But my attitude toward driving soured quickly after college when I moved to Chicago, a lovely city where the government exploits car ownership as another way to pump its citizens for more money, and having a car there amounted to much more trouble than it was worth. Sure, it was nice to have a vehicle for when I had to go to the grocery store and get the cat hoarder-size vat o’ kitty litter (“I only have one cat! I’m just super lazy about going to the store!” I’d titter to the clerk as they nodded incredulously) or pick someone up from the airport, but other than that, it was basically a gas-powered headache machine. Once, it was towed three times in ten days. Another time, a group of youths defaced it, smashing the windshield for fun while the old lady who lived in the garden apartment across the street watched. Eventually, I drove it back home and dropped it off at my parents’ house.
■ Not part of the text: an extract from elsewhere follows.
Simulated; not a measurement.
{"film": "amorphous Sn–Zn oxide (Sn:Zn = 1:2)", "defect": "one H in an oxygen vacancy", "series": "Single H atoms in oxygen vacancies in amorphous Sn–Zn oxide (Sn:Zn = 1:2), from site to site", "method": "Plane-wave PAW DFT in our DFT code, at the one k-point (¼, ¼, ¼) and at the film's own fixed lattice. r²SCAN found the structures, with the middle of a smooth cutoff at 330 eV in the searches and then at 540 eV. HSE06, DD-PBE0 and HISS are single points at those structures, at 510 eV. DD-PBE0 has 1/ε∞ = 0.269 of exact exchange, by the film's calculated ε∞, and HISS is a double range-separated hybrid. An even number of electrons was relaxed without spin, and then tested for a lower magnetic state in r²SCAN, but in the hybrids only at saddles with a narrow gap. \"HSE06, relaxed\" is no single point, but has each structure converged again in HSE06. At each charge DFT relaxed starting structures about the site, and for a full shell that stayed there a learned potential proposed more. The lowest form at the site was taken, which needn't be the lowest in the cell. Where hops were searched, it then settled, step by step, into any lower minimum that it reaches, with its electrons kept, over less than 0.2 eV or before any hop, and values are for the settled form unless they say otherwise. Only forms with the H on metal were searched, and a hydroxyl beside trapped electrons may lie lower, as one did by 1.1 eV in r²SCAN in a cell of amorphous SnO₂. Further electrons count as the defect's if a metal within 4.2 Å of the H has a good share of them, so their trap may be a new bond beside it. Some starts at −1 moved metals, an O or the H by 1 to 3 Å to make room for one, and how fast such a form arises is unknown. A formation energy has the Fermi level at the conduction edge, counts O from ½O₂ and H from ½H₂ at rest, and has Kumagai and Oba's correction for a charge's images. A level (q/q′) is the Fermi level at which those charges tie. Levels are counted from the same method's conduction edge in the perfect cell, with its atoms at rest, so a negative one is in the gap and a positive one in the band. That edge is at Γ, from a 2×2×2 mesh. Electrons that spread over more than a quarter of the atoms are the band's, and give no value. Atoms' shares and charges, lengths and harmonic wavenumbers are r²SCAN's. A free energy adds the ideal gas and three modes for each atom that comes or goes, and no other change in the film's vibrations or edges. To see whether the glass itself had relaxed, each full shell's form was undone, with any missing O put back in the best of up to 25 holes. A form one hop away wasn't, and may include such a gain. It's the end of one of the lowest few hops, and others may end lower. A metal counts as bonded to O and to H within 2.6 and 2.35 Å for Sn and 2.5 and 2.25 Å for Zn. A bond to O is broken or made if it passes that by 0.15 Å on both sides. Coordinates are in Å from the O, the vacant site, the H or the middle of two H.", "film's_making": "The film is modelled by 6 cubic and periodic cells of 154 atoms, with no surface and no hydrogen of their own. They're fully oxidised (Sn at +4, Zn at +2), so no cation dopes them, and they have no carriers. A learned potential cooled each from a melt, at 30 K/ps from 1,900 to 700 K, at no pressure. Its cations began mixed at random, and cells so small can't show whether they would separate. 1 more of this film's cells was dropped for beginning to crystallise. r²SCAN relaxed the cells to zero pressure, though a cube keeps a shear stress, mostly of 1 to 2 GPa, and aged them: it put a vacancy (neutral, and +2) or a proton at each O, or a hydride beside each metal atom, relaxed, undid that and relaxed again, and kept forms that were over 0.04 eV lower with no O–O or metal–metal bond. A wider search can still find lower ones. A sputtered or ALD film isn't made so, and its structure may differ.", "known_errors": "These tests are of the same methods in amorphous In–Ga–Zn oxides, and not in this film. At 34 sites r²SCAN's search was repeated with twice the effort and another seed. Of their 60 forms, 49 kept their energy within 0.05 eV. Seven came out lower, by up to 0.4 eV (about 30% of r²SCAN's gap), and four higher, by up to 0.75. Where a search of the whole cell converged a vacancy, H⁺ or H⁻ at the same site, that was over 0.05 eV lower in 45 of about 520 comparisons, and by up to 0.9. Forms in five compositions were relaxed again in cells eight times as large, in r²SCAN at the lower cutoff and with no new search. Some bare vacancies then gave their electrons to the band, and fell by 0.4 to 1.5 eV (30% of r²SCAN's gap or more), so the small cell can hold forms that a film wouldn't. They were all three neutral ones whose filled level lay within 0.3 eV of the conduction edge, three of 13 from there to 0.7, and seven of eight at +1 within 0.6, but none of 14 deeper forms. With electrons kept at the defect, 39 levels moved by 0.05 eV (root mean square; 4% of that gap), and 81 formation energies by 0.06, but 20 others, in which more than five atoms move over 0.5 Å, by 0.18 (15%). At the same structures, 16 r²SCAN levels differed in VASP by 0.04 eV, and 40 formation energies by 0.07 (root mean squares; 3 and 5% of the gap). From each method's conduction edge, 29 levels lay on average 0.57 eV higher in r²SCAN than in the RPA with G₀W₀'s edge, and 0.40 higher in HSE06 (19 and 14% of G₀W₀'s gap). DD-PBE0's and HISS's differed from the RPA's by 2 and 5% of it (root mean squares), though their gaps are 17% wider. Those tests were made before starts that rearrange the film were added at −1. With about twice the starts, that form's energy then stayed within 0.05 eV at 11 of 16 sites, fell at two, by up to 0.7 eV (about half of r²SCAN's gap), and rose at three, by up to 0.5. In cells eight times as large, 20 forms with two electrons trapped beside one H were relaxed again too. Five of the nine whose filled level lay over r²SCAN's conduction edge or within 0.3 eV of it gave them to the band, but none of 11 deeper ones. With their electrons kept, their levels moved by 0.05 eV (root mean square; 3% of r²SCAN's gap). Where charge 0 has only two or three starts, its form is often missed or too high: at 33 sites that once had one, up to eight more found it again or lowered it at 13, by up to 0.6 eV.", "lab_check": "Nothing that this method gives for defects in this film has been checked against measurements. What follows is of the same method in oxides of In, Ga and Zn alone. We found no measured thermodynamic level or formation energy of this defect in an amorphous film, so those and their trends with composition are unchecked. In crystalline ZnO, r²SCAN makes H on an O site a shallow donor, as is observed. Five of hydrogen's harmonic wavenumbers in crystalline ZnO and In₂O₃ were 5.3% from measured ones in r²SCAN (root mean square, with the stretches' anharmonicity taken out), which just misses our bar of 5%. This defect's two were 8% low and 5% high. HSE06's gap of amorphous InGaZnO₄ is 21% under measured ones, and DD-PBE0's and HISS's are 8 to 9% over.", "cell": {"atoms": "Sn22 Zn44 O88", "side_Å": 12.32, "film's_density_g/cm³": 5.98}, "site": "cell 4, site 98 (Sn2Zn), an O that was chosen at random, apart from its cell's others", "that_O_in_the_perfect_film": {"its_metals_(and_how_many_O_each_has)": "Zn at 1.99 Å (5 O), Sn at 2.02 Å (6 O), Sn at 2.03 Å (6 O)", "Bader_charge_e": -1.3, "electron's_potential_energy_over_the_mean_at_O_eV": 0.14, "atoms_within_3.5_Å_xyz": "O 0.00 0.00 0.00; Zn -0.31 0.75 -1.81; Sn 1.75 0.86 0.51; Sn -1.91 -0.29 0.65; O 1.51 1.58 -1.41; O -2.44 0.32 -1.35; O -1.15 -0.71 2.54; O -2.03 1.87 1.03; O -1.93 -2.29 0.12; O 2.99 -0.69 -0.07; Zn -0.68 3.00 0.02; O 1.85 0.12 2.46; Zn 2.02 -2.31 -0.36; O 0.94 -2.68 1.25; O 0.94 2.75 1.17; O 0.50 -2.67 -1.64; O -1.06 2.58 -1.85; Sn 0.68 -1.61 3.01"}, "cell's_gap_eV": {"r²SCAN": 1.11, "HSE06": 2.22, "DD-PBE0": 3.1, "HISS": 3.15, "HSE06, relaxed": 2.28}, "calculated_static_permittivity_in_the_correction": 14.5, "charges": [{"charge": "+1", "starting_structures": "27", "hydrogen_is": "H on metal", "hydrogen": [{"nearest_O_Å": 2.571, "its_metals": "Sn at 1.86 Å (5 O), Sn at 2.11 Å (5 O)", "Bader_charge_e": -0.46}], "from_the_chosen_site_Å": 0.29, "film's_change": {"furthest_move": "Zn by 0.48 Å", "bonds_broken": "2 Zn–O", "bonds_made": "1 Zn–O"}, "atoms_within_3.5_Å_xyz": "H 0.00 0.00 0.00; Sn 1.65 0.79 0.30; Sn -2.05 -0.36 0.36; Zn -0.42 0.82 -2.30; O 1.33 1.44 -1.66; O -1.24 -0.74 2.21; O -2.20 0.18 -1.65; O -2.14 1.77 0.65; O 1.76 0.07 2.24; O 0.82 -2.65 0.98; O 0.83 2.67 0.91; O 2.86 -0.75 -0.32; Zn -0.75 2.99 -0.23; O -2.02 -2.34 -0.14; Zn 1.96 -2.41 -0.60; Sn 0.58 -1.64 2.78; O 0.42 -2.66 -1.88", "H's_wavenumbers_cm⁻¹": [1404, 805, 690], "formation_energy_eV": {"r²SCAN": 3.01, "HSE06": 3.04, "DD-PBE0": 3.44, "HISS": 3.65, "HSE06, relaxed": 3.08}, "of_which_the_images'_correction_in_r²SCAN_eV": 0.09, "to_add_for_a_free_energy_eV": {"for its O, against 0.2 bar of O₂": {"100 °C": -0.39, "250 °C": -0.54, "400 °C": -0.69}, "for its H, against 0.05 bar of H₂": {"100 °C": 0.29, "250 °C": 0.42, "400 °C": 0.54}, "note": "Those two gases can't be in equilibrium together. In H₂, water sets a far lower potential for O, which wasn't calculated."}}, {"charge": "0", "starting_structures": "4, of which 3 gave electrons to the conduction band", "hydrogen_is": "H on metal", "hydrogen": [{"nearest_O_Å": 2.482, "its_metals": "Zn at 1.65 Å (4 O), Zn at 1.72 Å (3 O), Zn at 2.21 Å (4 O)", "Bader_charge_e": -0.4}], "trapped_electrons": {"of_the_highest_filled_level": "Sn with 5 O has 26% (and gains 0.53 e)"}, "from_the_chosen_site_Å": 2.56, "film's_change": {"furthest_move": "O by 0.68 Å", "move_over_0.5_Å": "1 O and 1 Zn", "bonds_broken": "2 Zn–O", "bonds_made": "1 Zn–O"}, "trapped_electrons'_Kohn–Sham_level_eV": {"r²SCAN": -0.05, "HSE06": -0.56, "DD-PBE0": -1.35, "HISS": -1.1, "HSE06, relaxed": -0.6}, "formation_energy_eV": {"r²SCAN": 5.2, "HSE06": 5.09, "DD-PBE0": 5.13, "HISS": 5.45, "HSE06, relaxed": 5.08}}, {"charge": "−1", "starting_structures": "86, of which 58 gave electrons to the conduction band and 6 trapped their charge elsewhere in the film", "hydrogen_is": "H on metal", "hydrogen": [{"nearest_O_Å": 2.492, "its_metals": "Zn at 1.67 Å (4 O), Zn at 1.70 Å (3 O), Zn at 2.19 Å (4 O)", "Bader_charge_e": -0.41}], "trapped_electrons": {"of_the_highest_filled_level": "Sn with 5 O has 23% (and gains 0.89 e), Sn with 5 O has 7% (and gains 0.30 e)", "closest_of_those_metals": "Sn–Sn at 3.54 Å, against 3.83 in the perfect film"}, "from_the_chosen_site_Å": 2.59, "film's_change": {"furthest_move": "O by 0.69 Å", "move_over_0.5_Å": "1 O and 1 Zn", "bonds_broken": "2 Zn–O", "bonds_made": "1 Zn–O"}, "atoms_within_3.5_Å_xyz": "H 0.00 0.00 0.00; Zn -1.12 1.22 0.24; Zn 0.86 0.61 -1.33; Zn 0.84 -1.89 -0.72; O -1.74 0.61 -1.67; O -0.27 -2.35 0.84; O 2.40 -0.55 -0.56; O 0.50 2.28 1.15; O 0.58 -1.02 -2.50; Zn 1.23 -1.92 2.10; O -2.93 0.68 1.02; O 2.17 -0.28 2.35; Sn 0.75 1.19 2.97; O 1.31 2.47 -1.75; Zn -3.30 -0.37 -0.80; Zn -1.32 -0.75 -3.09; O -2.38 -1.93 -1.63", "H's_wavenumbers_cm⁻¹": [1416, 1222, 758], "trapped_electrons'_Kohn–Sham_level_eV": {"r²SCAN": -0.02, "HSE06": -0.56, "DD-PBE0": -1.33, "HISS": -1.02, "HSE06, relaxed": -0.62}, "formation_energy_eV": {"r²SCAN": 5.53, "HSE06": 5.23, "DD-PBE0": 4.91, "HISS": 5.33, "HSE06, relaxed": 5.17}, "of_which_the_images'_correction_in_r²SCAN_eV": 0.1, "to_add_for_a_free_energy_eV": {"for its O, against 0.2 bar of O₂": {"100 °C": -0.39, "250 °C": -0.54, "400 °C": -0.69}, "for its H, against 0.05 bar of H₂": {"100 °C": 0.33, "250 °C": 0.45, "400 °C": 0.58}, "note": "Those two gases can't be in equilibrium together. In H₂, water sets a far lower potential for O, which wasn't calculated."}}], "level_(+1/−1)_from_the_conduction_edge_eV": {"r²SCAN": 1.26, "HSE06": 1.1, "DD-PBE0": 0.74, "HISS": 0.84, "HSE06, relaxed": 1.04}, "stable_charge_at_the_conduction_edge,_before_any_hop": {"r²SCAN": "+1", "HSE06": "+1", "DD-PBE0": "+1", "HISS": "+1", "HSE06, relaxed": "+1"}, "those_methods_agree_on_it": true, "notes": ["At charge 0, in r²SCAN, HSE06 and relaxed HSE06, the highest filled level lies over the conduction edge or within 0.6 eV of it, so in a larger cell the band may take its electrons.", "At charge −1, in r²SCAN, the highest filled level lies over the conduction edge or within 0.3 eV of it, so in a larger cell the band may take its electrons.", "At charge −1, a start whose charge was trapped further off, and so doesn't count as this defect's, lay 0.1 eV lower in the search."], "note_on_the_runs": "A run of rough relaxations has up to four, with the time of all and the steps of the longest.", "run_times": ["rough r²SCAN relaxations of a search, in our DFT code, 38 runs (154 atoms): 56 to 1,450 s each on 4 vCPUs (AMD EPYC, Intel Xeon).", "relaxations with a learned potential, and not DFT, 2 runs (154 atoms): 6 to 7 s each on one shared H100.", "r²SCAN relaxation and single point, in our DFT code, 6 runs (154 atoms): 128 to 853 s each on 8 vCPUs (AMD EPYC, Intel Xeon).", "single points in HSE06, DD-PBE0, HISS, with the search for lower states, in our DFT code, 4 runs (154 atoms): 38 to 138 s each on one H100.", "HSE06 relaxation and single point, in our DFT code, 4 runs (154 atoms): 22 to 98 s each on one H100.", "r²SCAN force constants by finite differences, in our DFT code, 3 runs (154 atoms): 211 to 613 s each on 8 vCPUs (AMD EPYC, Intel Xeon).", "the molecule O₂ in each method, in our DFT code (2 atoms): 188 s on 8 vCPUs (Intel Xeon).", "the molecule H₂ in each method, in our DFT code (2 atoms): 237 s on 8 vCPUs (Intel Xeon).", "single points in r²SCAN, HSE06, DD-PBE0, HISS, with the search for lower states, in our DFT code (154 atoms): 104 s on one H100.", "single points in HSE06, with the search for lower states, in our DFT code (154 atoms): 38 s on one H100."]}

I was done having a car; from that day forward, if public transportation couldn’t get me there, it wasn’t worth going. The next year, my license expired. I didn’t renew it.

And I’ve never looked back.

I’m not alone — according to Reuters, Generation Y (as in “Y such a terrible name, demographers?”), or people between the ages of 19 and 34, are driving less than any other living generation. A quarter of young Americans don’t have their drivers’ licenses, citing the expense, environmental impact, and general ass-pain it is to be responsible for a car. Some people in this generation have eschewed cars in favor of bicycles, but others, like me, have utilized the privilege of geographic mobility to choose to live in cities where cars aren’t necessary. The American Public Transportation Association estimates that commuters who utilize public transportation over private vehicles save an average of $9,797 annually. In New York City, commuters without cars save $14,458. In Chicago, it’s $11,494. That’s a lot of cab rides and/or student loan payments.

Being free from worrying about paying for insurance, about where to park, about paying city licensing fees, about constantly being the persons unscrupulous friends would yoke with designated driver status, about trying to deflect my mother’s suggestions that I drive home “for the weekend” (it was a 14 hour round trip from Chicago to my house, which gave me enough time to drive there, spend less than 24 hours with my parents, and drive back) has been totally worth it.

Don’t get me wrong — in some places and circumstances, not having a car is out of the question, and I’d never begrudge anyone for choosing to live in a place where they need a license to get around or for wanting to have a car to tote kids from place to place or for not wanting to be carless in, say, LA or Miami. Eventually, I’ll probably cave and get a license again; it’s good for emergencies and for getting the hell out of dodge. But for my situation — young, urban, physically able to get around freely, childless — there’s no reason to add the unnecessary stress of a car to my life.

Not driving a car, $9,797 annual savings.